In the first half of its financial year 2014-15, which ended March 31, Swiss Intersport saw its sales dwindling by 16.7 percent to 112.5 million Swiss francs (€107.1 million). Profit, in return was up by CHF 0.5 million (€0.47) to CHF 2.3 million (€2.2 million). Earnings before interests and taxes (Ebit) improved to CHF 2.2 million (€2.1 million), up from 1.8 million (€1.7 million). According to the group, the better results came mainly from more efficiency as far as expenses are concerned.
One explanation for these results supplied by the buying group was the Swiss National Bank’s decision to abolish the fixed exchange rate at CHF 1.2 to the euro in January this year.
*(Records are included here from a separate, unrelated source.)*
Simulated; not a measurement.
{"formula": "SrPuO4", "space_group": "C2/m", "property": "infrared spectrum", "method": {"name": "r²SCAN, from the harmonic vibrations at Γ and the Born charges, with those charges from Berry phases, and with the electronic permittivity in HSE06", "program": "dft", "known_error": "In our tests of r²SCAN on 200 measured infrared and Raman lines of 41 crystals, half of the frequencies were within 1.6% and nine in ten within 7%, soft ones worst, but no intensity was compared with a measurement; none of those tests was on a magnet."}, "notes": ["In our tests HSE06's electronic permittivity was 5% below the measured one in MnO, and 7 to 25% below PBEsol+U's in four oxides.", "By symmetry, the optical modes are 4Ag + 2Bg, seen in Raman spectra alone; and 3Au + 6Bu, seen in infrared spectra alone.", "Only a few kinds of bond are examined in naming a mode's motion, so it may also stretch others.", "The lines are at their harmonic, transverse frequencies. Stability away from Γ wasn't calculated. Intensities are areas, averaged over directions and for a mole of the formula as it's written. A relative one has the largest as 100, and is null where symmetry forbids the line. Brackets give the direction of the field that is absorbed. Only the main shares of the kinetic energy are given.", "The values leave out spin–orbit coupling.", "The remaining notes are on the crystal's structure and ground state.", "A partly filled 5f shell has several states in r²SCAN, and a calculation can end in one that is up to 0.1 eV per atom above the lowest, with another gap and another ranking of the magnetic orders. An order of the 5f electrons can distort a crystal far more here than it really does: in our tests it strained a cubic one by 3.5%.", "r²SCAN puts the filled 5f levels of plutonium too high and the empty ones too low, so the real gap may be much wider than r²SCAN's, as it was by 1.5 to 2 eV in our tests of three dioxides.", "r²SCAN can choose the wrong magnetic order, or give one to a crystal that really has none."], "caution": "Some of these results are doubtful; see the notes after them.", "structure": {"cell": {"a": 7.053, "b": 3.824, "c": 6.489, "beta": 111.03}, "sites": [["Sr", "2a", 0, 0, 0], ["Pu", "2d", 0, 0.5, 0.5], ["O", "4i", 0.1384, 0, 0.4263], ["O", "4i", 0.3852, 0, 0.1794]], "relaxed_in": "r²SCAN", "starting_structure": "a calculated one from the Materials Project"}, "values": {"infrared_active_lines": 9, "strongest_line_cm-1": 312, "its_intensity_km_per_mol": 1924, "total_intensity_km_per_mol": 4784, "highest_polar_longitudinal_frequency_cm-1": 742, "lines": [{"frequency_cm-1": 131, "symmetry": "Bu (⊥ b)", "relative_intensity": 0, "raman_active": false, "kinetic_energy": "Sr 72%, Pu 26%"}, {"frequency_cm-1": 134, "symmetry": "Au (∥ b)", "relative_intensity": 0, "raman_active": false, "kinetic_energy": "Sr 71%, Pu 27%"}, {"frequency_cm-1": 182, "symmetry": "Bu (⊥ b)", "relative_intensity": 13, "raman_active": false, "kinetic_energy": "Sr 77%"}, {"frequency_cm-1": 311, "symmetry": "Ag", "relative_intensity": null, "raman_active": true, "kinetic_energy": "O 100%"}, {"frequency_cm-1": 312, "symmetry": "Au (∥ b)", "relative_intensity": 100, "raman_active": false, "kinetic_energy": "O 85%", "motion": "stretches Pu–O"}, {"frequency_cm-1": 335, "symmetry": "Bg", "relative_intensity": null, "raman_active": true, "kinetic_energy": "O 100%"}, {"frequency_cm-1": 342, "symmetry": "Bu (⊥ b)", "relative_intensity": 28, "raman_active": false, "kinetic_energy": "O 86%"}, {"frequency_cm-1": 348, "symmetry": "Ag", "relative_intensity": null, "raman_active": true, "kinetic_energy": "O 100%"}, {"frequency_cm-1": 355, "symmetry": "Bu (⊥ b)", "relative_intensity": 10, "raman_active": false, "kinetic_energy": "O 89%"}, {"frequency_cm-1": 379, "symmetry": "Au (∥ b)", "relative_intensity": 3, "raman_active": false, "kinetic_energy": "O 97%"}, {"frequency_cm-1": 383, "symmetry": "Bu (⊥ b)", "relative_intensity": 8, "raman_active": false, "kinetic_energy": "O 97%"}, {"frequency_cm-1": 478, "symmetry": "Bg", "relative_intensity": null, "raman_active": true, "kinetic_energy": "O 100%", "motion": "stretches Pu–O"}, {"frequency_cm-1": 502, "symmetry": "Ag", "relative_intensity": null, "raman_active": true, "kinetic_energy": "O 100%"}, {"frequency_cm-1": 566, "symmetry": "Bu (⊥ b)", "relative_intensity": 84, "raman_active": false, "kinetic_energy": "O 86%", "motion": "stretches Pu–O"}, {"frequency_cm-1": 653, "symmetry": "Ag", "relative_intensity": null, "raman_active": true, "kinetic_energy": "O 100%", "motion": "stretches Pu–O"}]}, "ground_state": {"method": "r²SCAN", "program": "dft", "energy_above_hull_meV_per_atom": 68, "magnetic_order": "ferromagnetic", "kind_of_order_is_decided_in_this_method": false}, "notes_on_the_results": {"notes": ["The second strongest line, at 566 cm⁻¹, is 84% as strong as the strongest, so a small error could make them change places.", "The Born charges, as means over directions and each element's atoms, are 2.78 for Sr, 5.55 for Pu and −2.08 for O. A line's dipole needn't follow from the mean Born charges, since their principal values run from 2.22 to 3.83 for Sr, from 4.37 to 7.27 for Pu and from −3.56 to −0.83 for O.", "The remaining notes are on the crystal's structure and ground state.", "The crystal's relaxation began in space group R-3m with 6 atoms in the primitive cell, and didn't keep that symmetry.", "The crystal lies 68 meV per atom above another structure of this formula, one built by analogy with a form of BaNpO₄, in space group Pbcm.", "The ground state's moments on plutonium are the spins alone, without the orbital moments that spin–orbit coupling brings. The real moments on plutonium, and their order, may be quite different, or they may vanish.", "The magnetic order is undecided, since the lowest states are too close to rank with confidence."]}, "run_times": {"this_property": ["r²SCAN finite-difference Γ-point phonons with their ground state (6 atoms, 500 k-points, spin-polarised): 4.1 min on 16 vCPUs (AMD EPYC).", "r²SCAN single point with Berry-phase polarisation, 13 runs (6 atoms, 10×10×10 k-mesh, spin-polarised): 44 s to 1.7 min each on 16 vCPUs (AMD EPYC), summing to 14 min.", "HSE06 single point (6 atoms, 98 k-points, spin-polarised): 3.0 min on 16 vCPUs (AMD EPYC).", "HSE06 DFPT permittivity and Born charges with their ground state (6 atoms, 98 k-points, spin-polarised): 12 min on 16 vCPUs (AMD EPYC).", "Together these used 9.0 vCPU-hours."]}}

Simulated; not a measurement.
{"formula": "Ti2GeSi", "space_group": "P2_1/m", "property": "surface energy and work function", "of": {"face": "(0 1 2)", "termination": "TiGeSi, with Ti at 0.15 Å beneath it as cut"}, "method": {"name": "r²SCAN on a slab", "program": "dft", "known_error": "In our r²SCAN tests, work functions were 0.2 eV too low on average and up to 0.7 (37 faces of 16 crystals), and five elements' mean surface energies within 21% of measurement; compounds' are untested."}, "notes": ["The surface stress is rough: in our test on one face of a metal, it went from 0.8 to 1.9 N/m with the mesh and the thickness.", "The cut breaks 16.0 Ti–Ti (3.14 to 3.40 Å), 12.0 Ti–Ge (2.62 to 2.93 Å), 12.0 Ti–Si (2.56 to 2.74 Å), 2.0 Ge–Ge (2.55 Å) and 2.0 Si–Si (2.40 Å) bonds per nm², for the two new faces together.", "The slab is bare and stoichiometric. A learned potential (PET-OMat) chose its cut and starting positions, from which r²SCAN relaxed it. A reconstruction may have been missed, and no other thickness was tried."], "values": {"surface_energy_J_per_m2": 1.36, "work_function_eV": 4.39, "tensile_surface_stress_averaged_over_directions_N_per_m": 2.3, "outer_atoms_move_out_from_slab_middle_A": {"Ti": -0.21, "Ge": 0.16, "Si": 0.08}}, "structure": {"cell": {"a": 5.04, "b": 3.675, "c": 6.623, "beta": 90.23}, "sites": [["Ti", "2e", 0.126, 0.25, 0.1672], ["Ti", "2e", 0.3637, 0.25, 0.6872], ["Ge", "2e", 0.8379, 0.25, 0.5505], ["Si", "2e", 0.6421, 0.25, 0.043]], "relaxed_in": "r²SCAN", "starting_structure": "an ordered model of a disordered alloy, made by putting other elements into a structure from the Materials Project or the Crystallography Open Database and relaxing it with the learned potential PET-OMat", "slab": {"atoms": 40, "thickness_A": 12.3, "surface_cell": {"a": 5.04, "b": 9.89, "gamma": 90.2}}}, "ground_state": {"method": "r²SCAN", "program": "dft", "energy_above_hull_meV_per_atom": 15, "magnetic_order": "none"}, "run_times": {"this_property": ["The learned potential PET-OMat, first guess at the structure, which DFT may not use (8 atoms): 8 s on 4 vCPUs (AMD EPYC).", "The learned potential PET-OMat, screening and relaxations of candidate slabs, 3 runs (at most 112 atoms): from 24 s (1 face) to 3.0 min (15 faces) on 16 vCPUs, summing to 3.8 min.", "r²SCAN relaxation in a fixed cell, 4 runs (cell with vacuum, 5 steps): from 15 s (16 atoms, 80 k-points) to 49 s (40 atoms, 32 k-points) on 16 vCPUs (AMD EPYC), summing to 1.9 min.", "r²SCAN single point, 7 runs: from 13 s (8 atoms, 1,650 k-points) to 52 s (40 atoms, 66 k-points, cell with vacuum) on 16 vCPUs, summing to 2.7 min.", "Together these used 2.3 vCPU-hours.", "These runs were for 4 cuts of its faces together."]}}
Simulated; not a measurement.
{"formula": "CaCu2(P2O7)2", "space_group": "P-1", "property": "spin–orbit splittings at the band edges", "method": {"name": "r²SCAN with spin–orbit coupling", "program": "dft", "known_error": "In our tests on 11 semiconductors with no atom heavier than tellurium, r²SCAN's split-off energies were typically 5% under the measured ones (in Carrier and Wei, arXiv:cond-mat/0403409), while its gaps are usually too narrow, and its spin splittings have had only one test against measurement (Sakano et al., arXiv:1205.3005)."}, "notes": ["The bands, and so the gap, were made self-consistent with spin–orbit coupling, with no atom moved.", "The crystal has an inversion, which with time reversal keeps every level twofold, so no band's spins are split.", "Coordinates of k are in the reciprocal axes of the conventional cell.", "The remaining notes are on the crystal's structure and ground state.", "In our tests on oxides and fluorides of Cu or Ag that is beyond divalent, the gap in r²SCAN was typically 45 to 65% narrower than HSE06's, which may itself be too wide."], "structure": {"cell": {"a": 5.289, "b": 7.88, "c": 12.699, "alpha": 90.89, "beta": 92.59, "gamma": 89.8}, "sites": [["Ca", "2i", 0.2129, 0.1788, 0.2283], ["Cu", "2i", 0.2297, 0.1443, 0.8787], ["Cu", "2i", 0.2628, 0.6401, 0.6228], ["P", "2i", 0.1889, 0.3019, 0.512], ["P", "2i", 0.2349, 0.5322, 0.8346], ["P", "2i", 0.2655, 0.0289, 0.6678], ["P", "2i", 0.3185, 0.8098, 0.9861], ["O", "2i", 0.0349, 0.442, 0.1988], ["O", "2i", 0.0896, 0.1233, 0.7434], ["O", "2i", 0.1005, 0.6613, 0.4942], ["O", "2i", 0.1391, 0.8514, 0.6574], ["O", "2i", 0.2022, 0.9073, 0.8892], ["O", "2i", 0.1944, 0.842, 0.0862], ["O", "2i", 0.2161, 0.1115, 0.5559], ["O", "2i", 0.2857, 0.6162, 0.9498], ["O", "2i", 0.314, 0.3014, 0.4091], ["O", "2i", 0.3102, 0.4105, 0.6021], ["O", "2i", 0.3424, 0.3537, 0.8463], ["O", "2i", 0.3885, 0.1624, 0.0122], ["O", "2i", 0.4141, 0.627, 0.7611], ["O", "2i", 0.463, 0.975, 0.2994]], "relaxed_in": "r²SCAN", "starting_structure": "a calculated one from the Materials Project"}, "values": {"r²SCAN_gap_without_the_coupling_eV": 0.87, "r²SCAN_gap_with_the_coupling_eV": 0.86, "valence_top_at": "zone-boundary point k = (0.5, 0.5, 0)", "conduction_bottom_at": "near k = (0.35, 0, 0.02)", "valence_spin_splitting_meV": 0, "valence_spin_splitting_coefficient_α_eV_Å": 0, "conduction_spin_splitting_meV": 0, "conduction_spin_splitting_coefficient_α_eV_Å": 0}, "ground_state": {"method": "r²SCAN", "program": "dft", "energy_above_hull_meV_per_atom": 84, "magnetic_order": "none"}, "notes_on_the_results": {"notes": ["Without the coupling, neither edge is a threefold level that lies clear of the other bands, so no split-off energy is given."]}, "run_times": {"this_property": ["r²SCAN+SOC single point with band energies (42 atoms, 30 k-points, with a search for the band edges over many further k-points): 52 s on 16 vCPUs (AMD EPYC)."]}}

Intersport said that the, subsequent, increased value of the Swiss franc compared with the euro continues to put pressure on Swiss retail and its margins.
During the first six months, the number of affiliated retailers decreased by 11 to 179 compared with the previous year’s period, excluding additional buying partners whose number fell by five to 42. The group counted 307 doors, compared with 341 one year before. Additionally, Intersport’s headquarters runs four outlets itself to sell their own and their members’ stock excesses.
The outlook for the full financial year looks, however, bleak. Intersport expects for the second half sales of CHF 54.2 million (€51.6 million), down from CHF 112.5 million (€107.1 million).